> [THE TASK]: Find and copy each line of the data that includes "lattice".

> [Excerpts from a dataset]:
☆ ☆ ☆ ☆ ☆

Relaxed structures: HgZnSSe

In HgZnSSe, every Hg atom was replaced by Cd or Pb. Each began in the structure of HgZnSSe, and the atoms and the lattice relaxed within its symmetry.

HgZnSSe (P63mc), relaxed in HSE06 (VASP):
{"group": "P6_3mc", "cell": {"a": 4.108, "c": 13.417}, "sites": [["Hg", "2b", "1/3", "2/3", 0.248], ["S", "2a", 0, 0, 0.1778], ["Se", "2b", "1/3", "2/3", 0.4455], ["Zn", "2a", 0, 0, 0.0037]]}

HgZnSSe (P63mc), relaxed in PBEsol (VASP):
{"group": "P6_3mc", "cell": {"a": 4.07, "c": 13.313}, "sites": [["Hg", "2b", "1/3", "2/3", 0.2483], ["S", "2a", 0, 0, 0.1769], ["Se", "2b", "1/3", "2/3", 0.4461], ["Zn", "2a", 0, 0, 0.0037]]}

HgZnSSe (P63mc), relaxed in r2SCAN (VASP):
{"group": "P6_3mc", "cell": {"a": 4.093, "c": 13.424}, "sites": [["Hg", "2b", "1/3", "2/3", 0.249], ["S", "2a", 0, 0, 0.1761], ["Se", "2b", "1/3", "2/3", 0.4462], ["Zn", "2a", 0, 0, 0.0037]]}

HgZnSSe (P63mc), relaxed in BEEF-vdW (VASP):
{"group": "P6_3mc", "cell": {"a": 4.176, "c": 13.695}, "sites": [["Hg", "2b", "1/3", "2/3", 0.2489], ["S", "2a", 0, 0, 0.1757], ["Se", "2b", "1/3", "2/3", 0.4464], ["Zn", "2a", 0, 0, 0.004]]}

CdZnSSe (P63mc), relaxed in BEEF-vdW (VASP):
{"group": "P6_3mc", "cell": {"a": 4.148, "c": 13.59}, "sites": [["Cd", "2b", "1/3", "2/3", 0.2468], ["S", "2a", 0, 0, 0.1784], ["Se", "2b", "1/3", "2/3", 0.4451], ["Zn", "2a", 0, 0, 0.0047]]}

PbZnSSe (P63mc), unstable to distortion according to a learned potential, relaxed in HSE06 (VASP):
{"group": "P6_3mc", "cell": {"a": 4.094, "c": 15.829}, "sites": [["Pb", "2b", "1/3", "2/3", 0.2482], ["S", "2a", 0, 0, 0.1608], ["Se", "2b", "1/3", "2/3", 0.4605], ["Zn", "2a", 0, 0, 0.0055]]}

PbZnSSe (P63mc), unstable to distortion according to a learned potential, relaxed in PBEsol (VASP):
{"group": "P6_3mc", "cell": {"a": 4.048, "c": 15.593}, "sites": [["Pb", "2b", "1/3", "2/3", 0.2498], ["S", "2a", 0, 0, 0.1595], ["Se", "2b", "1/3", "2/3", 0.4596], ["Zn", "2a", 0, 0, 0.0061]]}

PbZnSSe (P63mc), unstable to distortion according to a learned potential, relaxed in r2SCAN (VASP):
{"group": "P6_3mc", "cell": {"a": 4.063, "c": 15.846}, "sites": [["Pb", "2b", "1/3", "2/3", 0.2488], ["S", "2a", 0, 0, 0.1593], ["Se", "2b", "1/3", "2/3", 0.461], ["Zn", "2a", 0, 0, 0.0059]]}

PbZnSSe (P63mc), unstable to distortion according to a learned potential, relaxed in BEEF-vdW (VASP):
{"group": "P6_3mc", "cell": {"a": 4.165, "c": 15.93}, "sites": [["Pb", "2b", "1/3", "2/3", 0.2485], ["S", "2a", 0, 0, 0.1609], ["Se", "2b", "1/3", "2/3", 0.4597], ["Zn", "2a", 0, 0, 0.0059]]}

PbZnSSe (P63mc), held on the lattice of HgZnSSe, relaxed in HSE06 (VASP):
{"group": "P6_3mc", "cell": {"a": 4.108, "c": 13.417}, "sites": [["Pb", "2b", "1/3", "2/3", 0.2509], ["S", "2a", 0, 0, 0.1634], ["Se", "2b", "1/3", "2/3", 0.466], ["Zn", "2a", 0, 0, 0.4947]]}

PbZnSSe (P63mc), held on the lattice of HgZnSSe, relaxed in PBEsol (VASP):
{"group": "P6_3mc", "cell": {"a": 4.07, "c": 13.313}, "sites": [["Pb", "2b", "1/3", "2/3", 0.2524], ["S", "2a", 0, 0, 0.1618], ["Se", "2b", "1/3", "2/3", 0.4678], ["Zn", "2a", 0, 0, 0.493]]}

PbZnSSe (P63mc), held on the lattice of HgZnSSe, relaxed in r2SCAN (VASP):
{"group": "P6_3mc", "cell": {"a": 4.093, "c": 13.423}, "sites": [["Pb", "2b", "1/3", "2/3", 0.2517], ["S", "2a", 0, 0, 0.1621], ["Se", "2b", "1/3", "2/3", 0.4669], ["Zn", "2a", 0, 0, 0.4943]]}

PbZnSSe (P63mc), held on the lattice of HgZnSSe, relaxed in BEEF-vdW (VASP):
{"group": "P6_3mc", "cell": {"a": 4.176, "c": 13.693}, "sites": [["Pb", "2b", "1/3", "2/3", 0.2507], ["S", "2a", 0, 0, 0.1633], ["Se", "2b", "1/3", "2/3", 0.4646], ["Zn", "2a", 0, 0, 0.4964]]}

☆ ☆ ☆ ☆ ☆

> [SOLUTION FOR THIS TASK]:
In HgZnSSe, every Hg atom was replaced by Cd or Pb. Each began in the structure of HgZnSSe, and the atoms and the lattice relaxed within its symmetry.
PbZnSSe (P63mc), held on the lattice of HgZnSSe, relaxed in HSE06 (VASP):
PbZnSSe (P63mc), held on the lattice of HgZnSSe, relaxed in PBEsol (VASP):
PbZnSSe (P63mc), held on the lattice of HgZnSSe, relaxed in r2SCAN (VASP):
PbZnSSe (P63mc), held on the lattice of HgZnSSe, relaxed in BEEF-vdW (VASP):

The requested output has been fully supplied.